A typically multifarious post from The Daily Growler goes on to discuss burgoos, structuralism, golf, and Mezz Mezzrow, but it starts with a reminiscence of how the Growler learned to speak and write:
I could already “speak” by the time I entered public school; I was taught not to use contractions, especially “ain’t,” a forbidden word in my house. “Is not, young man, and if I catch you saying that word again, I’ll wash your mouth out with Lava soap” [an exceptionally harsh soap said to have been made from volcanic pumice ash] and I was afraid of my folks when it came to proper language; they really would have washed my mouth out with Lava had I tried to get away with using it again.

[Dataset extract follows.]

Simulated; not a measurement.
{"step": "CH2C(CH)CH2* → CH2C(C)CH2* + H*", "face": "tetragonal MoSi₂(112)", "about": "Part of a network of reactions for the thermal atomic layer deposition of MoSi2 on itself. The slab was cut from the crystal at rev-vdW-DF2's lattice (a = 3.215, c = 7.867 Å), and is 8.3 Å thick, with its lowest 57% of atoms held and Si outermost. In rev-vdW-DF2 it had the lowest surface energy of 19 endings of 9 low-index faces that aren't polar, each in its smallest cell, at chemical potentials midway between those of the film's equilibria with its two neighbouring solids. In rev-vdW-DF2's tests of this slab with Cl, CO and an adatom, a finer k-mesh than the energies' moved an energy of adsorption by up to 0.02 eV (1.8%), a wider cell (where the site was the same) by 0.03 eV (2.3%), and more held layers by 0.09 eV (7.4%), where the percentages are of those energies' mean size. Its outer atoms shift off their symmetric places, in patterns that lie within 0.02 eV a cell of one another. The film is taken to be this form of the crystal, though it may grow in another, or be amorphous.", "method": "Plane-wave PAW DFT in our DFT code. rev-vdW-DF2 made the structures and vibrations, from starts that learned potentials proposed, and r²SCAN+rVV10, optB88-vdW and RPBE are single points on those structures. optB88-vdW is close kin to rev-vdW-DF2, so their agreement shows little, and RPBE has no dispersion, so it binds large fragments too weakly. A star marks what is adsorbed. Each fragment is alone in its cell on a clean face, where a film that grows is crowded and rough. Energies are electronic, with no zero-point energy unless they say so. The slab is Mo24Si60, with its lowest 48 atoms held, in a cell of 1.24 nm² by 25 Å, with a dipole correction. Its k-mesh is 2×2 shifted for structures and 3×3 for energies, which are extrapolated from a Gaussian smearing of 0.2 eV. Each energy had a search for lower electronic states. rev-vdW-DF2's also tested for a magnet, and the other methods have spin only where it found one. Reactants and products are each at their lowest found, and apart, from runs that aren't among those timed here. Atoms count as bonded within 1.22 times the sum of their covalent radii plus 0.1 Å, and hollows of different stacking aren't told apart.", "search": "The learned potential PET-MAD began 18 scans and 40 guesses with the bonds half made, and refined the lowest, which it also tried at 24 other places. Another learned potential climbed from 32 copies of the lowest tops. DFT tried 3 of the lowest paths, and a lower one may exist. Moves between sites and conformers are taken to be faster than the step. One calculator jumped between all these structures, which is the likely cause of any warning on its trajectory's energy.", "known_errors": ["Against 15 barriers of small molecules on Ru, Rh, Ir and NiAl, derived from measurements (three are those of functionals that match molecular beams, one of them RPBE), the mean absolute error was 0.41 eV (46% of the mean size) in rev-vdW-DF2, 0.50 (55%) in r²SCAN+rVV10, 0.35 (39%) in optB88-vdW and 0.16 (18%) in RPBE. On average rev-vdW-DF2 put the 7 from the gas 0.56 eV (77%) too low, the 5 splittings on the surface 0.29 eV (31%) too low and the 3 recombinations 0.28 eV (22%) too high. In rev-vdW-DF2, 29 differences between them of over 0.2 eV (0.87 on average) were 58% off, and 86% had the right sign. So rev-vdW-DF2 missed our pass mark (0.2 eV and 25%, with differences under 50% off and 85% right in sign). RPBE met it. Trends between faces are barely tested. No measured case had a halogen, a precursor or a large ligand, or was on Mo or a silicide.", "A random 162 steps were searched again on PET-MAD alone, about three times as hard and from another seed. In rev-vdW-DF2 its top was over 0.1 eV lower (about 14% of a typical barrier) in 24, and that much higher in 11. Only 10 of the lower ones were converged saddles that lead to the products, and those were at most 0.5 eV lower.", "As a test of the program alone, VASP made r²SCAN+rVV10 single points on the same structures for 83 steps of smaller fragments without spin. Its barriers differed from our DFT code's by a mean 0.003 eV (0.5% of their mean size), and by at most 0.01."], "outcome": "The top is a saddle that was converged on DFT's forces, with a negative curvature along its mode. DFT relaxations from its two sides gave the structures before and after it.", "top_above_the_reactants_eV": {"rev-vdW-DF2": 1.25, "r²SCAN+rVV10": 1.37, "optB88-vdW": 1.24, "RPBE": 1.13, "range": "0.24 eV, 19% of their mean size (0.13 eV without RPBE)"}, "reaction_energy_eV": {"rev-vdW-DF2": -0.06, "r²SCAN+rVV10": -0.06, "optB88-vdW": -0.13, "RPBE": -0.22, "range": "0.16 eV, 136% of their mean size (0.07 eV without RPBE)", "signs": "agree"}, "rates": {"about": "By transition-state theory, at kT/h over the highest in free energy of the top and the two sides, with no tunnelling, diffusion or count of equivalent paths. Where two fragments meet, a constant is per site, and is to be multiplied by both coverages. The adsorbate's atoms vibrate harmonically on a rigid slab, with imaginary modes and those under 50 cm⁻¹ raised to that, which understates the entropy of what is loosely bound.", "°C": [200, 300, 400], "forward": {"rev-vdW-DF2_zero_point_change_to_the_top_eV": -0.16, "rev-vdW-DF2_prefactor_over_the_top_at_300_°C_per_s": "4.4e+13", "log10_rate_constant_per_s": {"rev-vdW-DF2": [1.9, 4.0, 5.5], "r²SCAN+rVV10": [0.6, 3.0, 4.6], "optB88-vdW": [2.0, 4.2, 5.6], "RPBE": [3.2, 5.1, 6.4], "range": [2.6, 2.1, 1.8], "range_without_RPBE": [1.4, 1.2, 1.0]}}, "backward": {"rev-vdW-DF2_zero_point_change_to_the_top_eV": -0.05, "rev-vdW-DF2_prefactor_over_the_top_at_300_°C_per_s": "1.0e+13", "log10_rate_constant_per_s": {"rev-vdW-DF2": [-0.5, 1.9, 3.6], "r²SCAN+rVV10": [-1.9, 0.8, 2.6], "optB88-vdW": [-1.2, 1.3, 3.1], "RPBE": [-1.0, 1.5, 3.3], "range": [1.4, 1.1, 1.0], "range_without_RPBE": [1.4, 1.1, 1.0]}}}, "in_rev-vdW-DF2": {"apart": {"CH2C(CH)CH2*": "C to 1 Mo and 1 Si; C to 1 Si (×2)", "CH2C(C)CH2*": "C to 1 Mo and 2 Si; C to 1 Si", "H*": "H to 1 Si"}, "along_the_path": {"before": {"eV_against_the_top_on_the_structures_mesh": -0.61, "parting_C1–H2_Å": 1.11, "bonded": "C to 1 Mo and 2 Si; C to 1 Si"}, "top": {"eV_against_the_top_on_the_structures_mesh": 0.0, "parting_C1–H2_Å": 1.65, "bonded": "C to 1 Mo and 2 Si; H to 1 Si; C to 1 Si"}, "after": {"eV_against_the_top_on_the_structures_mesh": -0.89, "parting_C1–H2_Å": 2.69, "bonded": "C to 1 Mo and 2 Si; H to 1 Si; C to 1 Si"}}, "at_the_top": {"bonds_to_the_slab_Å": {"C1–Si(s)": [1.87, 2.28], "C1–Mo(s)": [2.15], "H2–Si(s)": [1.57], "C7–Si(s)": [1.92]}, "own_bonds_Å": {"C1–C3": 1.49, "C3–C4": 1.35, "C4–H5": 1.09, "C4–H6": 1.09, "C3–C7": 1.51, "C7–H8": 1.11, "C7–H9": 1.1}, "bader_charge_e": -2.07, "bader_charges_e": {"C1": -1.11, "H2": -0.42, "C3": 0.01, "C4": -0.04, "H5": 0.03, "H6": 0.03, "C7": -0.61, "H8": 0.03, "H9": 0.02}, "work_function_eV": {"clean": 4.58, "with_it": 4.28}, "d_band_centre_of_the_bonded_atoms_when_clean_eV": -0.28, "largest_move_of_a_slab_atom_Å": 0.5, "wavenumbers_cm-1": "905i 74 128 187 301 346 412 532 572 625 665 701 734 860 878 966 1065 1087 1193 1362 1390 1577 1783 2906 2998 3042 3129", "structure_Å": "C1 0.00 0.00 0.62; H2 1.36 0.48 1.41; C3 -0.72 -0.49 1.83; C4 -1.22 0.35 2.76; H5 -1.07 1.43 2.67; H6 -1.79 0.00 3.61; C7 -0.96 -1.99 1.91; H8 -0.01 -2.52 2.11; H9 -1.69 -2.25 2.68; Mo(s) 0.31 -1.12 -1.18; Si(s) -0.64 1.43 -0.41; Si(s) 2.21 0.24 0.11; Si(s) -1.42 -2.51 0.11"}}, "run_times": ["a search for a fragment's poses with the learned potential PET-MAD (93 atoms): 529 s on 16 vCPUs (AMD EPYC).", "a search for a step's saddles with the learned potential PET-MAD (93 atoms): 959 s on 16 vCPUs (Intel Xeon).", "rev-vdW-DF2 search for a saddle and its ends in our DFT code, with the learned potential PET-MAD choosing the steps, 2 runs (93 atoms): 327 to 610 s each on 16 vCPUs (AMD EPYC).", "rev-vdW-DF2 relaxation of a slab in our DFT code (84 atoms): 23 s on 16 vCPUs (AMD EPYC).", "rev-vdW-DF2 single point on a slab in our DFT code, with a search for lower electronic states, 3 runs (84 to 93 atoms): 16 to 306 s each on 16 vCPUs (AMD EPYC, Intel Xeon).", "r²SCAN+rVV10 single point on a slab in our DFT code, with a search for lower electronic states, 2 runs (84 to 93 atoms): 92 to 105 s each on 16 vCPUs (AMD EPYC).", "optB88-vdW single point on a slab in our DFT code, with a search for lower electronic states, 2 runs (84 to 93 atoms): 29 to 44 s each on 16 vCPUs (AMD EPYC).", "RPBE single point on a slab in our DFT code, with a search for lower electronic states, 2 runs (84 to 93 atoms): 32 to 41 s each on 16 vCPUs (AMD EPYC).", "searches for saddles and their ends with a learned potential, and not DFT (93 atoms): 22 s on one shared H100.", "rev-vdW-DF2 force constants of an adsorbate by finite differences in our DFT code, 2 runs (93 atoms): 307 to 583 s each on 16 vCPUs (AMD EPYC, Intel Xeon)."]}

Also I could write fairly well with pen and ink before I went to 1st grade thanks to my dad’s obsession with fine pens and with the fine penmanship you could become capable of developing using one of those fine “writing instruments,” as my dad called them. He would take one of his beautiful fountain pens, he had a gold-tipped Sheaffer that was a pen among pens to him and cost him an arm and a leg that he taught me to write with […] my dad would take his fine Sheaffer pen and he would show me how to write, like starting with the alphabet, you know, holding my hand and then moving it to form each letter—teaching me to use a square-topped A—my dad’s style—his first name beginning with an A; and then a fancy B, I later think he got from seeing a letter B in German, each letter having to be printed or scripted in his certain ways, on and on, etc. Then he taught me how to sign my name—he could sign his name backwards and upsidedown; sometimes, if you caught him in a show-off mood, he would sign his name forwards and backwards at the same time. Then, using the Good Book of the Christian World of Fables, he taught me grammar and, by golly, I was growling pretty correct sentences when I entered first grade. Besides, all that prepping had caused me to develop into a little smartass know-it-all. I was amazed at how advanced I was with knowledge-seeking tools over those other just-plain kiddie dumbos who competed with me in first grade. I was a little man; they were pencil necked geeks. I knew how to spell words correctly too, another discipline taught to me by my dad who loved to read the dictionary and loved the idea of spelling bees. My dad loved learning to spell, pronounce, and use-in-sentences big words, and of course I knew how to spell “antidisestablishmentarianism” before I was 5.
I learned to write and spell early, too, but I didn’t get to use any fine Sheaffer pens. Now I feel deprived.